16. Climbing Stairs

Problem Statement

You are climbing a staircase. It takes n steps to reach the top.

Each time you can either climb 1 or 2 steps. In how many distinct ways can you climb to the top?

Example 1:

Input: n = 2 Output: 2 Explanation: There are two ways to climb to the top. 1. 1 step + 1 step 2. 2 steps

Example 2:

Input: n = 3 Output: 3 Explanation: There are three ways to climb to the top. 1. 1 step + 1 step + 1 step 2. 1 step + 2 steps 3. 2 steps + 1 step

Solution

class Solution:
    def climbStairs(self, n: int) -> int:
        if n <= 2:
            return n

        # We only need to store the last two values
        one_step_before = 2
        two_steps_before = 1
        all_ways = 0

        for _ in range(2, n):
            all_ways = one_step_before + two_steps_before
            two_steps_before = one_step_before
            one_step_before = all_ways

        return all_ways

Explanation

This is a classic dynamic programming problem that turns out to be the Fibonacci sequence.
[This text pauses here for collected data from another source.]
Estimates, from a fitted model

# ML-estimated band gap [electronvolts]; ML-estimated thermal conductivity [W/(m K)]; ML-estimated formation enthalpy [eV/atom]; ML-estimated CTE [10⁻⁶ K⁻¹]; ML-estimated bulk modulus K [GPa]
ErSeCl | 3.1, 3.17, -2.31, 14.0, 31.2
GeTe0.3Se0.7 | 0.70, 0.90, -0.26, 14.4, 37.4
Si2AgSb3 | 0.62, 2.86, 0.05, 7.8, 60
Ag₅Zn₃Te₆Bi₇O₁₀ | 0.67, 0.74, -0.80, 17.0, 64
HfS₁.₅Se₁.₅ | 1.5, 3.79, -1.37, 11.7, 47.6
TmLiS₂ | 3.6, 3.18, -2.10, 16.5, 54
Zr3TeCu3S3I7 | 1.1, 0.88, -1.01, 17.2, 25.2
HgB₂O₄ | 4.1, 4.48, -2.06, 10.7, 110
RbTl2BiS3 | 1.4, 0.402, -0.60, 22.2, 19.1
NaYTe2 | 2.3, 1.98, -1.52, 19.2, 30.9
AlTlO₃ | 2.8, 5.9, -2.08, 7.1, 202
Fe₂Sr₃O₅I₂ | 1.8, 3.30, -2.34, 14.7, 66
Ba₀.₄₇Sr₁.₅₃ZnMoO₆ | 2.7, 2.10, -2.60, 11.8, 131
SnMgP₂ | 1.9, 7.8, -0.42, 4.6, 63
KVTe₀.₉₆Mo₀.₀₄O₅ | 2.7, 1.35, -1.97, 19.1, 35.5
MgBiSeO | 1.1, 2.17, -1.41, 16.7, 66
Ba₃Sn₂K₂S₈ | 2.9, 0.87, -1.57, 18.9, 25.0
PrCIN₂ | 3.2, 1.94, -1.05, 17.5, 52
Eu₃Sb₄S₈.₉₄Se₀.₀₆ | 1.3, 0.94, -1.12, 14.0, 38.4
Pb₃Na₂C₃O₉F₂ | 4.3, 0.97, -1.76, 23.0, 57
ZnSmPSe | 1.6, 2.30, -1.36, 11.0, 69
Zn₀.₉Mn₀.₁Ga₂S₄ [I-42m, #121] | 3.4, 4.70, -0.97, 7.9, 56
Ga₈Ni₄C₁₅ | 1.3, 16.8, 0.18, 10.7, 116
V₀.₃SbI₀.₇O₄ | 2.7, 2.57, -1.37, 11.6, 53
Hg2NaCu3S5 | 1.1, 0.77, -0.40, 15.0, 53
DyPbBrO2 | 3.5, 1.39, -2.46, 12.6, 55
HgCr₂S₃.₈₄O₀.₁₆ | 1.4, 2.16, -0.78, 7.6, 94
Li₂In₄Sb₇ | 0.50, 3.68, -0.25, 14.1, 37.5
Al₃GdSr₄O₁₀ | 6.0, 1.60, -3.43, 8.8, 110
Ge₁.₀₁Se₀.₀₈Te₀.₉₂ | 0.65, 1.32, -0.21, 15.1, 36.3
Mg2Si2Sb3As [C2] | 1.4, 5.8, -0.21, 5.1, 55
MgGdO₃ | 5.3, 5.4, -3.28, 10.9, 147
Learned estimates of DFT results for materials that may not exist (not first-principles results).

crystal & symmetry & system & functional & result \\
\hline
triclinic Mg3Cr9TeSe15 & P1 & (110) slab & ML-DFT (r2SCAN) & surface energy σ 0.60 J/m2 \\
tetragonal TlTbTe4 & P4/nbm & - & ML-r2SCANh & low-frequency dielectric constant 20.5 \\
Values estimated by a neural network for possibly hypothetical materials (not simulated directly):

formula; method; result
cubic cadmium telluride (110) grown on cubic germanium(100); ML-r2SCAN+rVV10 with HSE06 band edges; valence-band offset (CdTe minus Ge) -0.96 eV
Fm-3m HfO2(110) on Ia-3 Y2O3(110); ML-r2SCAN+rVV10 with HSE06 band edges; valence-band offset (HfO2 minus Y2O3) 0.76 eV
I-42m Cu2CdSnTe4(103) on Fd-3m C(100), fit 3; ML-r2SCAN+rVV10 with HSE06 band edges; valence-band offset (Cu2CdSnTe4 minus C) 1.05 eV
cubic strontium fluoride (110) grown on orthorhombic nickel ferrite (100) [spinel (110)]; ML-r2SCAN+rVV10 with HSE06 band edges; valence-band offset (SrF2 minus NiFe2O4) -3.34 eV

Let dp[i] be the number of ways to reach the i-th step.

• To reach step i, you could have come from step i-1 (by taking one step) or from step i-2 (by taking two steps).
• Therefore, the total number of ways to reach step i is the sum of the ways to reach step i-1 and the ways to reach step i-2.
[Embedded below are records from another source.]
{"compound": "Bi3InTe6", "space_group": "Cmc21, no. 36", "system": "(010) face", "method": "ML-r²SCAN+rVV10", "surface energy [J m-2]": 0.30}
{"compound": "cubic ScF3(110) on top of orthorhombic LaCrO3(001)", "method": "ML-r²SCAN+rVV10", "remark": "this method failed a lab check", "ideal work of separation [J m-2]": 2.42}
{"compound": "Cu4MnSi2Se7", "space_group": "P-4m2, no. 115", "method": "ML-r2SCAN meta-GGA", "electron band mass [m_0]": 0.45}
{"compound": "MnNb2Cd2PbS9", "space_group": "Cmm2", "method": "ML-r²SCAN and r²SCAN+rVV10", "electronic contribution to the dielectric constant": 9.9}
{"compound": "Ta3Be3N", "space_group": "Fd-3m, no. 227", "system": "neutral point defect V_Be, Be-rich", "method": "ML-r2SCAN meta-GGA", "ΔEf [eV]": 2.04}
{"compound": "Sb2Te2S", "space_group": "Pnma, no. 62", "method": "ML-HSE06 hybrid DFT", "electronic contribution to the dielectric constant": 23.8}
{"compound": "CsYCoSe3", "space_group": "Cmcm, no. 63", "system": "(112) face", "method": "ML-r2SCAN meta-GGA", "surface energy [J m-2]": 0.38}
{"compound": "Ag2CdGeTeSe3", "space_group": "Cm, no. 8", "system": "point defect N_Ge, in the growth that favours it most", "method": "ML-r²SCAN+rVV10 with HSE06 band edges", "remark": "further charges may be stable", "defect formation energy at mid-gap [eV]": 3.51}
{"compound": "amorphous SiO2/HfO2 with a mixed-oxide dipole layer (75% Ce, 25% In)", "method": "ML-r2SCAN meta-GGA", "remark": "a learned potential made the glass; this method failed a lab check; the HfO2 is largely crystalline", "threshold voltage shift ΔVth [V]": -0.422}
{"compound": "monoclinic SrGeO3(100)/tetragonal BaTe2(101) heterojunction, coincidence cell 2", "method": "ML-r²SCAN+rVV10 with HSE06 band edges", "VBO (film − the substrate) [eV]": -3.53}
{"compound": "Ac2AgSbSe5", "space_group": "Pnma, no. 62", "method": "ML-r²SCAN+rVV10", "E_f [eV atom⁻¹]": -1.42}
{"compound": "ScMg5Ag6", "space_group": "Immm", "method": "ML-r2SCAN meta-GGA", "compression modulus [GPa]": 72}
{"compound": "Nb12Fe6Pd", "space_group": "Im-3", "method": "ML-r2SCAN meta-GGA", "G [GPa]": 63}
{"compound": "NiRuSbO6", "space_group": "P42nm", "method": "ML-r²SCAN+U", "G [GPa]": 97}
{"compound": "Y2MgHfS6", "space_group": "P21/c, no. 14", "system": "point defect Hf_Y", "method": "ML-r²SCAN with HSE06 band edges", "remark": "further charges may be stable", "(+1/0) defect level above the top of the valence band [eV]": 2.45}
{"compound": "1L-MoS2 supported on Y(0001)", "method": "ML-r²SCAN+rVV10", "ideal work of separation (unrelaxed) [J m-2]": 2.11}
{"compound": "Sr3(BO3)(PO4)", "space_group": "Pna21, no. 33", "method": "ML-r2SCAN meta-GGA", "valence-band hole effective mass [m_0]": 11.2}
{"compound": "glassy H5Si95 (mass density 2.588 g cm⁻³)", "method": "ML-r²SCAN+rVV10", "remark": "a learned potential made the glass", "formation energy [eV atom⁻¹]": 0.27}
{"compound": "La3AgO2", "space_group": "Immm, no. 71", "method": "ML-r²SCAN+rVV10", "E_f [eV atom⁻¹]": -2.10}
{"compound": "CuPt", "space_group": "P4/mmm, no. 123", "system": "(100) face", "method": "ML-r2SCAN meta-GGA", "work function Φ [eV]": 4.94}
{"compound": "BaSr2PdBO2N", "space_group": "P4/nmm, no. 129", "system": "(102) face", "method": "ML-r²SCAN+rVV10", "surface energy [J m-2]": 0.87}
{"compound": "glassy Ge15Se51S34 (at.%)", "method": "ML-r²SCAN+rVV10", "remark": "a learned potential made the glass", "Young's modulus of elasticity [GPa]": 11.4}
{"compound": "Y2Cr2SeO12", "space_group": "P21/c", "method": "ML-HSE06 hybrid DFT", "electronic contribution to the dielectric constant": 3.38}
{"compound": "MgFeH4", "space_group": "C2/c", "system": "neutral H vacancy, H-rich", "method": "ML-r²SCAN+U", "ΔEf [eV]": 1.10}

This gives us the recurrence relation: dp[i] = dp[i-1] + dp[i-2].

This is the same as the Fibonacci sequence.

• dp[1] = 1 (1 way to reach the first step)
• dp[2] = 2 (2 ways: 1+1 or 2)
• dp[3] = dp[2] + dp[1] = 2 + 1 = 3

The provided solution is an optimized version of this. Instead of storing the entire dp array, we only need to keep track of the last two values (one_step_before and two_steps_before), which correspond to dp[i-1] and dp[i-2].

This reduces the space complexity to O(1) while maintaining an O(n) time complexity.